Niels Bohr


Niels Henrik David Bohr

Photo from the Nobel Foundation archive.

Niels Henrik David Bohr
The Nobel Prize in Physics 1922

Born: 7 October 1885, Copenhagen, Denmark

Died: 18 November 1962, Copenhagen, Denmark

Affiliation at the time of the award: Copenhagen University, Copenhagen, Denmark

Prize motivation: “for his services in the investigation of the structure of atoms and of the radiation emanating from them”

Prize share: 1/1


Niels Bohr was born and raised in Copenhagen. After his doctorate, he spent a number of years abroad, including in Manchester and Cambridge, before returning to Denmark to become head of Copenhagen University's Institute for Theoretical Physics (now the Niels Bohr Institute). The Institute became a legendary research environment and a center for the development of quantum physics. Bohr became one of Denmark's most famous and acclaimed people and a central figure in 20th century physics.
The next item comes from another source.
r2SCAN + SOC predicts that CaPdF₄ (space group I4/mcm, tetragonal) (remark: The undoped crystal's own electrons and holes change the coefficient by 10 μV/K or more up to 10¹⁹ per cm³ at 900 K, and the second set's often at heavier doping and lower temperature too. Those values, of which some even have their sign reversed, hang on the gap, and on giving electrons and holes the same relaxation time. r2SCAN usually makes a gap too narrow. HSE06 gives these bands a gap of 3.42 eV; The holes are so heavy that they may hop rather than move in bands, which the calculation assumes) has a undoped Seebeck coefficient (a, 900 K) of -788 μV/K and a undoped Seebeck coefficient (c, 900 K) of -795 μV/K.
r2SCAN meta-GGA gives orthorhombic NaBF₄ an isochoric specific heat at 298 K of 0.973 J/(g K).
r2SCAN+U predicts that MnInGaO₄ (space group Imma, orthorhombic) (evaluated at temperature T = 300 K) has a lattice thermal conductivity within one 100 nm grain (a) of 7.6 W/(m K), a lattice thermal conductivity within one 100 nm grain (b) of 8.8 W/(m K) and a lattice thermal conductivity within one 100 nm grain (c) of 7.5 W/(m K).
HSE06 + SOC predicts that Sc₂OSe₂ (space group C2/m, monoclinic) has a undoped carriers of each sign (900 K) of 7.8e+14 per cm³.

The discovery of the electron and radioactivity in the late 19th century led to different models being proposed for the atom’s structure. In 1913, Niels Bohr proposed a theory for the hydrogen atom, based on quantum theory that some physical quantities only take discrete values. Electrons move around a nucleus, but only in prescribed orbits, and If electrons jump to a lower-energy orbit, the difference is sent out as radiation. Bohr’s model explained why atoms only emit light of fixed wavelengths, and later incorporated the theories on light quanta.